Words: Cliff Joannou

The death of George Michael is harder to take than all the other losses last year. A gay man was found dead at his home after suffering heart failure. He was well-known for living an excessive lifestyle, and, despite having a long-term partner, had an open relationship and enjoyed sex with other men.

It’s no secret that he smoked marijuana and took other recreational drugs. These are facts that don’t differentiate him from many other gay men. Only this man was a famous musician – one the UK’s most successful male artists ever – and a trailblazer for young gay pop stars today.

In terms of losing music icons, 2016 was brutal. I mourned the loss of the David Bowie for his artistry, lamented the passing of Prince for his gender-fluid identity and musical legacy (the Eighties stuff, mostly), and even had a moment of reflection for Leonard Cohen’s darkly poetic soul.

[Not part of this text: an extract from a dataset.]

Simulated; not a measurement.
{"fragment": "Ru(hfac)2", "formula": "RuC10H2O4F12", "abbreviations": {"hfac": "hexafluoroacetylacetonate, C5HO2F6"}, "face": "Ru(0001)", "about": "Part of a network of reactions for the thermal atomic layer deposition of Ru on itself. The slab was cut from the crystal at rev-vdW-DF2's lattice (a = 2.711, c = 4.276 Å), and is 6.4 Å thick, with its lowest 50% of atoms held. In rev-vdW-DF2's tests of this slab with Cl, CO and an adatom, a finer k-mesh than the energies' moved an energy of adsorption by up to 0.01 eV (0.5%), a wider cell (where the site was the same) by 0.01 eV (0.6%), and more held layers by 0.07 eV (3.3%), where the percentages are of those energies' mean size.", "method": "Plane-wave PAW DFT. rev-vdW-DF2 made the structures and vibrations, from starts that learned potentials proposed, and r²SCAN+rVV10, optB88-vdW and RPBE are single points on those structures. optB88-vdW is close kin to rev-vdW-DF2, so their agreement shows little, and RPBE has no dispersion, so it binds large fragments too weakly. A star marks what is adsorbed. Each fragment is alone in its cell on a clean face, where a film that grows is crowded and rough. Energies are electronic, with no zero-point energy unless they say so. The slab is Ru100, with its lowest 50 atoms held, in a cell of 1.59 nm² by 25 Å, with a dipole correction. Its k-mesh is 2×2 shifted for structures and 3×3 shifted for energies, which are extrapolated from a Gaussian smearing of 0.2 eV. Each energy had a search for lower electronic states. rev-vdW-DF2's also tested for a magnet, and the other methods have spin only where it found one. Free molecules and solids were relaxed in rev-vdW-DF2 too, in cells and meshes of their own, and each method has one cutoff for them and the slab. Atoms count as bonded within 1.22 times the sum of their covalent radii plus 0.1 Å, and hollows of different stacking aren't told apart.", "search": "The learned potential PET-MAD relaxed 112 starts, which were made by docking it at random sites. It then tried 96 changes to the lowest. Another learned potential relaxed 144 more starts. DFT relaxed 4 of the proposed structures.", "known_errors": ["Against 9 binding energies of H, O and small molecules on Ru, Rh and Ir, derived from measurements, the mean absolute error was 0.33 eV (29% of the mean size) in rev-vdW-DF2, 0.49 (43%) in r²SCAN+rVV10, 0.33 (29%) in optB88-vdW and 0.29 (25%) in RPBE. In rev-vdW-DF2, all of them were too strong. RPBE's error is mostly that of NH₃ and two alkanes, which it binds too weakly or not at all. In rev-vdW-DF2, 7 differences between them of over 0.2 eV (0.61 on average) were 25% off, and 100% had the right sign. So rev-vdW-DF2 missed our pass mark (0.2 eV and 25%, with differences under 50% off and 85% right in sign). Trends between faces are barely tested. No measured case had a halogen, a precursor or a large ligand, or was on Mo or a compound.", "In all 26 whole reactions that were checked against tabulated enthalpies (of metal halides, carbonyls and RuO₄), all four methods put the way from the gaseous precursor to the film too far uphill, by a mean 1.6 to 1.9 eV a molecule (47% to 57% of the mean size). Their spread doesn't show this error, and how it's shared among the steps is unknown.", "A random 75 early fragments were searched again, about three times as hard and from another seed. In rev-vdW-DF2 that found a state over 0.1 eV lower (3% of a mean formation energy) in 6 of them, by at most 0.8 eV. The larger ones among them had had about 50 to 65 starts on PET-MAD, where later ones have 112."], "first_starts_that_became_something_else_on_PET-MAD": {"Ru(CF3C(O)CC(CF3)O)(hfac)* + H*": 5, "RuH(CF3C(O)CC(CF3)O)(hfac)*": 4, "Ru(CF2C(O)CHC(CF3)O)(hfac)* + F*": 3, "Ru(CF3C(O)CHC(CF)O)(hfac)* + 2 F*": 2, "others": 3}, "formation_energy_eV": {"reaction": "Ru(solid) + 4 H2O(g) + 10 CH4(g) + 12 HF(g) → Ru(hfac)2* + 29 H2(g)", "rev-vdW-DF2": 16.34, "r²SCAN+rVV10": 16.81, "optB88-vdW": 15.69, "RPBE": 23.91, "range": "8.22 eV, 45% of their mean size (1.12 eV without RPBE)", "signs": "agree"}, "in_rev-vdW-DF2": {"bonded": "Ru to 3 Ru; O to 1 Ru (×4); C to 1 Ru (×6)", "bonds_to_the_slab_Å": {"Ru1–Ru(s)": [2.52, 2.54, 2.9], "O2–Ru(s)": [2.07], "C3–Ru(s)": [2.2], "C4–Ru(s)": [2.21], "C6–Ru(s)": [2.2], "O7–Ru(s)": [2.18], "O16–Ru(s)": [2.23], "C17–Ru(s)": [2.21], "C18–Ru(s)": [2.28], "C20–Ru(s)": [2.17], "O21–Ru(s)": [2.16]}, "own_bonds_Å": {"Ru1–O2": 2.05, "O2–C3": 1.42, "C3–C4": 1.47, "C4–C6": 1.44, "Ru1–O7": 2.04, "C6–O7": 1.39, "C6–C8": 1.52, "C8–F9": 1.35, "C8–F10": 1.35, "C8–F11": 1.38, "C3–C12": 1.53, "C12–F13": 1.35, "C12–F14": 1.36, "C12–F15": 1.35, "Ru1–O16": 2.08, "O16–C17": 1.38, "C17–C18": 1.44, "C18–C20": 1.47, "Ru1–O21": 2.1, "C20–O21": 1.42, "C20–C22": 1.53, "C22–F23": 1.36, "C22–F24": 1.36, "C22–F25": 1.35, "C17–C26": 1.53, "C26–F27": 1.35, "C26–F28": 1.35, "C26–F29": 1.38}, "bader_charge_e": -2.05, "bader_charges_e": {"Ru1": 0.95, "O2": -0.96, "C3": 0.38, "C4": -0.11, "C6": 0.44, "O7": -0.99, "C8": 1.72, "F9": -0.61, "F10": -0.64, "F11": -0.63, "C12": 1.73, "F13": -0.64, "F14": -0.61, "F15": -0.64, "O16": -1.01, "C17": 0.45, "C18": -0.12, "C20": 0.37, "O21": -0.98, "C22": 1.73, "F23": -0.64, "F24": -0.62, "F25": -0.64, "C26": 1.73, "F27": -0.64, "F28": -0.61, "F29": -0.64}, "work_function_eV": {"clean": 5.29, "with_it": 5.45}, "d_band_centre_of_the_bonded_atoms_when_clean_eV": -1.46, "largest_move_of_a_slab_atom_Å": 0.16, "wavenumbers_cm-1": "45 56 58 58 60 61 66 67 70 74 84 89 91 140 144 173 175 189 198 210 215 223 251 255 260 273 275 324 332 340 344 353 369 388 392 407 428 476 480 487 494 499 512 513 518 556 570 573 584 619 626 628 638 674 676 727 730 760 769 770 774 871 874 936 942 961 963 1030 1033 1052 1056 1082 1093 1095 1102 1137 1142 1169 1174 1203 1214 1236 1244 1392 1396 3046 3068", "poses_and_their_eV_above_it_on_the_structures_mesh": [["Ru to 3 Ru; O to 1 Ru (×4); C to 1 Ru (×6)", 0.0], ["Ru to 3 Ru; C to 1 Ru (×6); O to 1 Ru (×2)", 0.57]], "structure_Å": "Ru1 0.00 0.00 2.04; O2 1.57 -1.31 1.97; C3 1.64 -2.72 2.08; C4 0.34 -3.41 2.17; H5 0.40 -4.40 2.63; C6 -0.99 -2.85 2.18; O7 -1.36 -1.51 2.17; C8 -2.01 -3.60 3.03; F9 -1.97 -3.17 4.31; F10 -1.82 -4.94 3.04; F11 -3.30 -3.38 2.59; C12 2.59 -3.07 3.22; F13 3.81 -2.50 3.06; F14 2.11 -2.62 4.41; F15 2.76 -4.41 3.34; O16 1.47 1.47 2.11; C17 1.20 2.82 2.15; C18 -0.10 3.45 2.15; H19 -0.12 4.43 2.63; C20 -1.44 2.85 2.02; O21 -1.51 1.45 1.85; C22 -2.39 3.25 3.15; F23 -3.65 2.82 2.94; F24 -1.98 2.71 4.33; F25 -2.43 4.60 3.32; C26 2.23 3.50 3.05; F27 2.07 4.84 3.14; F28 2.18 3.00 4.30; F29 3.52 3.28 2.61; Ru(s) -1.83 -1.11 0.07; Ru(s) 1.01 -1.06 -0.01; Ru(s) -0.55 1.29 -0.08; Ru(s) 2.23 -3.39 0.07; Ru(s) -0.52 -3.49 0.13; Ru(s) 2.24 1.30 0.03; Ru(s) 0.91 3.63 0.11; Ru(s) -1.82 3.64 0.04"}, "run_times": ["a search for a fragment's poses with the learned potential PET-MAD (129 atoms): 2,296 s on 16 vCPUs (Intel Xeon).", "relaxations with a learned potential, and not DFT (129 atoms): 31 s on one shared H100.", "rev-vdW-DF2 relaxation of a slab, 5 runs (100 to 129 atoms): 82 to 912 s each on 16 vCPUs (AMD EPYC, Intel Xeon).", "rev-vdW-DF2 single point on a slab, with a search for lower electronic states, 3 runs (100 to 129 atoms): 47 to 2,095 s each on 16 vCPUs (AMD EPYC, Intel Xeon).", "r²SCAN+rVV10 single point on a slab, with a search for lower electronic states, 2 runs (100 to 129 atoms): 266 to 501 s each on 16 vCPUs (AMD EPYC).", "optB88-vdW single point on a slab, with a search for lower electronic states, 2 runs (100 to 129 atoms): 78 to 271 s each on 16 vCPUs (AMD EPYC, Intel Xeon).", "RPBE single point on a slab, with a search for lower electronic states, 2 runs (100 to 129 atoms): 54 to 171 s each on 16 vCPUs (AMD EPYC).", "rev-vdW-DF2 force constants of an adsorbate by finite differences in the DFT code, 5 runs (129 atoms): 1,154 to 2,090 s each on 16 vCPUs (AMD EPYC, Intel Xeon)."]}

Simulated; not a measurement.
{"formula": "CuFeBr3Cl", "space_group": "P1", "property": "orbital make-up of the electronic states", "method": {"name": "r²SCAN+U+rVV10 (U = 2.5 eV on Fe), with Löwdin's projections of the states", "program": "our DFT code", "known_error": "In our tests on eleven compounds of Cr to Ni, VASP's U, which acts on other orbitals than our DFT code's, gave the d states 1 to 9 points more of the valence edge, in one made the lowest empty state another band's, and moved the d states' centre up by up to 0.4 eV and the anion's p down by up to 0.6 in the five where those were compared, while another choice of orbitals often changes a share by 10 to 60% of itself."}, "notes": ["Our DFT code projects the states on free atoms' orbitals, made orthogonal by Löwdin's method, and our own script averages over energy, so counts and shares are approximate.", "A shell's centre is the mean energy of the middle 80% of its filled states, over all its element's atoms, and its marks are the means around their 10% and 90% points. Its count includes its share of the bonds, so a formally empty shell has one too.", "Energies are from the valence-band top, and states are counted down to −12 eV, or −17 for Br 4p and Cl 3p. A shell may have gaps between its marks, so its centre is a mean and needn't be a level. Weight in a distant band can pull a mark far out, and the centre too.", "The U lowers the filled states of the shell that it acts on and raises the empty ones, so these figures depend on its size.", "The shares of the highest filled and the lowest empty state are means over any states that are degenerate with them. Those within 0.3 eV can differ, since a flatter band nearby can outweigh that state.", "The rest of the states lies in shells that aren't named, such as most elements' outer s, or in no orbital, as between the atoms. Most metals' empty p shells aren't projected on, so their neighbours' counts and shares take in part of that weight.", "These states are calculated without spin–orbit coupling, which would split Br 4p.", "The remaining notes are on the crystal's structure and ground state.", "r²SCAN binds monovalent Cu in halides too weakly against divalent Cu and the metal, by 0.3 to 0.5 eV for each Cu atom in our tests against measurement. So it makes the real CuCl, CuBr and CuI unstable, and halides with less Cu too stable.", "In our tests on five chlorides and bromides, the gap in r²SCAN with a U was up to 1.5 eV too narrow.", "r²SCAN+U+rVV10 can choose the wrong magnetic order, or give one to a crystal that really has none."], "structure": {"cell": {"a": 5.509, "b": 5.518, "c": 6.547, "alpha": 114.95, "beta": 114.5, "gamma": 89.82}, "sites": [["Cu", "1a", 0, 0, 0], ["Fe", "1a", 0.7568, 0.242, 0.4866], ["Br", "1a", 0.1343, 0.121, 0.7422], ["Br", "1a", 0.3862, 0.8614, 0.2419], ["Br", "1a", 0.6228, 0.6105, 0.7414], ["Cl", "1a", 0.8712, 0.3559, 0.2438]], "relaxed_in": "r²SCAN+U+rVV10 (U = 2.5 eV on Fe)", "starting_structure": "a calculated one from the Open Quantum Materials Database"}, "values": {"filled_shells": {"Cu 3d": {"electrons_per_atom": 9.7, "centre_eV": -0.79, "lower_mark_eV": -3.0, "upper_mark_eV": -0.1}, "Fe 3d": {"electrons_per_atom": 6.0, "centre_eV": -6.19, "lower_mark_eV": -7.0, "upper_mark_eV": -2.0}, "Br 4p": {"electrons_per_atom": 5.5, "centre_eV": -2.87, "lower_mark_eV": -4.6, "upper_mark_eV": -1.0}, "Cl 3p": {"electrons_per_atom": 5.5, "centre_eV": -3.55, "lower_mark_eV": -5.2, "upper_mark_eV": -1.6}}, "shares_within_0.3_eV_of_the_valence_band_top_percent": {"Cu 3d": 68, "Br 4p": 22, "Cl 3p": 5, "Fe 3d": 3, "the rest": 2}, "shares_within_0.3_eV_of_the_conduction_band_bottom_percent": {"Fe 3d": 74, "Br 4p": 15, "Cu 3d": 4, "Cl 3p": 3, "the rest": 3}, "shares_of_the_highest_filled_state_percent": {"Cu 3d": 67, "Br 4p": 27, "Cl 3p": 4, "the rest": 1}, "shares_of_the_lowest_empty_state_percent": {"Fe 3d": 72, "Br 4p": 16, "Cu 3d": 5, "Cl 3p": 4, "the rest": 3}}, "ground_state": {"method": "r²SCAN+U+rVV10", "program": "our DFT code", "energy_above_hull_meV_per_atom": 82, "magnetic_order": "antiferromagnetic"}, "run_times": {"this_property": ["Our DFT code, r²SCAN+U+rVV10 single point with density of states (12 atoms, 75 k-points, 600-point k-mesh for the density of states, spin-polarised): 8.1 min on 16 vCPUs (Intel Xeon)."]}}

Yet it is the death of George Michael that resonated with me most. I connected with him on so many levels. My older sister was a huge fan; I experienced his early music through her. His father was Greek Cypriot. Snap! I also grew up the son of Greek Cypriot immigrants and had the weight of cultural expectation to work through.

Years later, fate would have it I even ended up on an internship working in the press office at Virgin Records after he released Older, his third solo album. It’s little wonder I related to George’s story above Bowie, Prince and the other dearly departed.

Then there was the “gay” thing. It’s easy to dismiss the importance of George’s coming out two decades ago in the context of today’s more open-minded entertainment industry. Imagine Justin Bieber being busted cruising for cock in an LA toilet [insert happy face!] and magnify that by ten and you might have the smallest semblance of the furore that surrounded George Michael’s 1998 bust.

The tabloids hounded him relentlessly. His sexuality was put under homophobia-fuelled scrutiny by the very same papers that recently carried emotive obituaries, mourning his loss. Yet despite headlines that decried him a “pervert”, his greatest hits compilation, released just months after his arrest, would go on to sell over 15 million copies. Nothing the tabloids threw at him could damage his mainstream appeal. Despite his sporadic musical output, the housewives who were once hordes of screaming teenage fans continued to buy his music. His tours sold out. And the gays had a new king at the top of the pop world.

Yet he was a divisive figure to the queer community. George flipped the middle finger to heteronormative in his personal life, choosing to hide nothing. He freely discussed his drug use, hung out with male escorts and used hook-up apps. The Daily Star “sensationally” carried the story of how he slept with 500 men in seven years. Hardly jaw-dropping stuff when you break that down to only 1.37 men a week. [Files nails].

But he was more than just “chemsex-loving, convention-challenging Bad Gay”. George was a genuine (if well-tailored) rebel at heart, one who fearlessly challenged the rules society told him to play by. Journalist Kahron Spearman wrote how the black community embraced his music.

Without George paving the way for white male R&B artists to be taken seriously, there would be no Timberlake and no Bieber. He was pop’s first pin-up to come out and made it OK for gay artists to be sex symbols: Olly Alexander and Troye Sivan owe him a huge debt. At the height of his fame, after the Faith album, he bowed out of celebrity. The US media never forgave him for forsaking its vaunted limelight. In the early Nineties he refused to appear in music videos, which did nothing to stop him selling records.

George was blasted for challenging the idea of British and American collusion ahead of the Iraq war with the ‘Shoot The Dog’ video. Today, the media would wholeheartedly agree with him. (See his HARDTalk interview from 2003 on YouTube). But this was not the first time George showed a rebellious streak. The lead single from Listen Without Prejudice Vol.1 was a bold move for a big pop star. And ‘Outside’ was a huge FUCK YOU to the LA police force.

He may have left us too soon, but in every choice he made, in every scandal that broke, George Michael embraced his outsider status and lived the way he wanted, unapologetically, to the very end. #ChooseLife.